7/10
between two worlds
10 February 2024
Warning: Spoilers
The name of Canadian Anthony Shim is to be added to the permanently increasing list of actors who have crossed over from the other side of the camera to become film directors. As an actor, he has quite an impressive filmography, with over 40 roles in short and feature films, for the big screen and for television. 'Riceboy Sleeps' is his second feature film, an auteur film. Shim is the writer, director and plays one of the important supporting roles. It is also a personal film, inspired by his own life experience and that of his family.
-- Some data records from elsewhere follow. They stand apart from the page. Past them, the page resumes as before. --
First-principles data

Cd$_{2}$CP$_{2}$O$_{6}$Cl$_{2}$·5H$_{2}$O (space group No. 2) by r2SCAN+rVV10 → energy of formation -1.3 eV per atom
hcp In (space group No. 194) by DFT-r2SCAN → energy of formation 0.0 eV per atom
Ti$_{2}$Zn$_{3}$Al$_{3}$ (space group No. 47) by DFT-r2SCAN → energy of formation -0.4 eV per atom
Y3ZnC (space group Pnma) by DFT-r2SCAN → energy of formation -0.4 eV per atom
YMn4Fe8 (space group I4/mmm) by DFT-r2SCAN → energy of formation 0.1 eV per atom
Mg$_{2}$PdPt (space group No. 65) by DFT-r2SCAN → energy of formation -0.8 eV per atom
Sc$_{4}$Ir$_{2}$PdGa (space group No. 166) by DFT-r2SCAN → energy of formation -0.9 eV per atom
Ta2RuPd (space group P4/mmm) by DFT-r2SCAN → energy of formation -0.3 eV per atom
ZnNiCrO$_{4}$ (space group No. 74) by r2SCAN+U → energy of formation -1.8 eV per atom
K6HgF8 (space group R-3) by DFT-r2SCAN → energy of formation -2.7 eV per atom
Cs$_{2}$OsCl$_{5}$F (space group No. 107) by r2SCAN+rVV10 → energy of formation -1.7 eV per atom
Ti$_{13}$Sn$_{3}$ (space group No. 6) by DFT-r2SCAN → energy of formation -0.2 eV per atom
MAX-phase Cr$_{2}$AlC by DFT-r2SCAN → energy of formation -0.1 eV per atom
In$_{2}$NpBr$_{4}$Cl$_{2}$ (space group No. 12) by r2SCAN+rVV10 → energy of formation -1.4 eV per atom
CaAu$_{2}$Zn$_{2}$ (space group No. 139) by DFT-r2SCAN → energy of formation -0.5 eV per atom
TiV$_{5}$Mo$_{6}$ (space group No. 71) by DFT-r2SCAN → energy of formation -0.1 eV per atom
Sc$_{6}$Fe$_{2}$Pd (space group No. 71) by DFT-r2SCAN → energy of formation -0.2 eV per atom
Pr$_{2}$Mo$_{2}$C$_{3}$ (space group No. 14) by DFT-r2SCAN → energy of formation -0.3 eV per atom
K$_{2}$Mo$_{2}$O$_{5}$(SeO$_{3}$)$_{2}$ (space group No. 62) by DFT-r2SCAN → energy of formation -1.7 eV per atom
La$_{4}$Ga$_{2}$Ge$_{5}$ (space group No. 10) by DFT-r2SCAN → energy of formation -0.8 eV per atom
YPd$_{3}$As$_{2}$ (space group No. 164) by DFT-r2SCAN → energy of formation -0.8 eV per atom
Hf$_{3}$Ti$_{3}$GeSi$_{2}$ (space group No. 189) by DFT-r2SCAN → energy of formation -0.8 eV per atom
K$_{2}$NdTbSe$_{4}$ (space group No. 10) by r2SCAN+rVV10 → energy of formation -2.0 eV per atom
Y2Pd3 (space group Cmce) by DFT-r2SCAN → energy of formation -0.8 eV per atom
Ca3MgNp2N6 (space group C2/m) by DFT-r2SCAN → energy of formation -1.4 eV per atom
RbTl2PuCl8 (space group P2/m) by r2SCAN+rVV10 → energy of formation -1.7 eV per atom
Mg$_{5}$AuZn$_{2}$ (space group No. 140) by DFT-r2SCAN → energy of formation -0.2 eV per atom
CaRh$_{2}$Zn$_{9}$ (space group No. 141) by DFT-r2SCAN → energy of formation -0.3 eV per atom
RbPuGeS$_{3}$ (space group No. 11) by r2SCAN+rVV10 → energy of formation -1.4 eV per atom
VW (space group No. 129) by DFT-r2SCAN → energy of formation -0.1 eV per atom
Na2Cu(NO3)4 (space group P21/c) by r2SCAN+U → energy of formation -0.8 eV per atom
TlCdVCl$_{6}$ (space group No. 15) by r2SCAN+U+rVV10 → energy of formation -1.4 eV per atom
DFT results

Within WC, tetragonal ZnPbCd₂Se₄ (No. 121) is found to have a calculated E_gap of 1.00 eV. tetragonal CdSr₄O₅ (No. 139) was studied in WC, where its calculated E_gap equals 1.76 eV. rhombohedral BiMgO₃ (No. 148) was studied in r2SCAN meta-GGA, where its calculated E_gap equals 1.19 eV. When ZnGa2GeN4 (alloy, P63mc) is measured, the band gap is 3.02 eV. ZnGa2GeN4 (I-42m) was studied in HSE06 hybrid DFT, where its calculated E_gap equals 2.99 eV. As measured, Zn0.6Mg0.4O (alloy, wurtzite, P63mc) has an optical gap of 4.35 eV (film, 298 K, approximate, excitonic absorption edge, barrier layers, optical transmittance). tetragonal Zn₃Mg₂O₅ (No. 119) ((001) in-plane biaxial strain of -3%, no out-of-plane cell relaxation) was studied in DD-r2SCANH, where its calculated E_gap equals 4.32 eV. Within DFT (PBEsol), tetragonal SnV₂ (No. 139) (+1% (100) biaxial strain) is found to have a calculated E_gap of 0.00 eV. half-Heusler RhZrSb ((110) in-plane biaxial strain of +1.5%, no out-of-plane cell relaxation) was studied in DD-RSH-CAM, where its calculated E_gap equals 1.23 eV. Within HISS, α-V₂Zn₂O₇ (shear strain of +2.25% between the [010] and [100] directions) is found to have a calculated E_gap of 4.68 eV. orthorhombic WNb (No. 25) was studied in HSE06 hybrid DFT, where its calculated E_gap equals 0.00 eV. Within HSE06 hybrid DFT, monoclinic Pt₄In₅Hf (No. 12) is found to have a calculated E_gap of 0.00 eV. Within HSE06 hybrid DFT, Sr2PdO4 (Cmmm) is found to have a calculated E_gap of 2.45 eV. Experiment gives CdO (Fm-3m) an optical gap of 2.29 eV (polycrystal, direct, Burstein-shifted, electron concentration 0.9 to 1.6e20 cm-3, photocurrent quantum yield spectra). cubic CdO (No. 216) was studied in TPSSh, where its calculated E_gap equals 0.49 eV.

Immigration dramas are a genre that has produced some outstanding North American films in recent years. 'Riceboy Sleeps' brings to the screen the story of So-Young, a single mother who immigrated to Canada in 1990 with her boy, Dong-Hyun, who is in the first grades of elementary school. She had left behind a tragedy in South Korea - her husband, who had returned traumatized from the army, had committed suicide. Ahead of her are hopes for a better life in a country considered quite friendly to immigrants. However, problems are not lacking here either, and in order to reach a stable economic situation and social integration, So-Young has to face the typical problems of immigrants: the language barrier, cultural differences, visible and invisible prejudices, to which is added the vulgar misogyny of some of the men towards a lonely and vulnerable woman. The confrontations are described with sensitivity and realism in the first part of the film, with some moments of beautiful cinematography, without idealizing or dramatizing the situations. The second part takes place nine years later. Dong-Hyun has turned from a timorated child into a seemingly assimilated teenager, with the problems and experiences of his age. He speaks perfect English, a language he prefers to speak at home as well, while his mother answers him in Korean and sometimes needs a dictionary in her daily life. Many of those who have lived the experience of emigrating in families with children will recognize the situations. So-Young has not remarried, and when a man comes into her life, she hesitates whether to expand her family. Dong-Hyun starts asking questions about his father and his family in Korea. The events will lead to a journey of the two to Korea, looking for family and roots, but their experience with meeting the family left behind is not smooth either. A chasm may have narrowed on one side, toward the new world the family now lives in, but another opened toward the world from which they had come.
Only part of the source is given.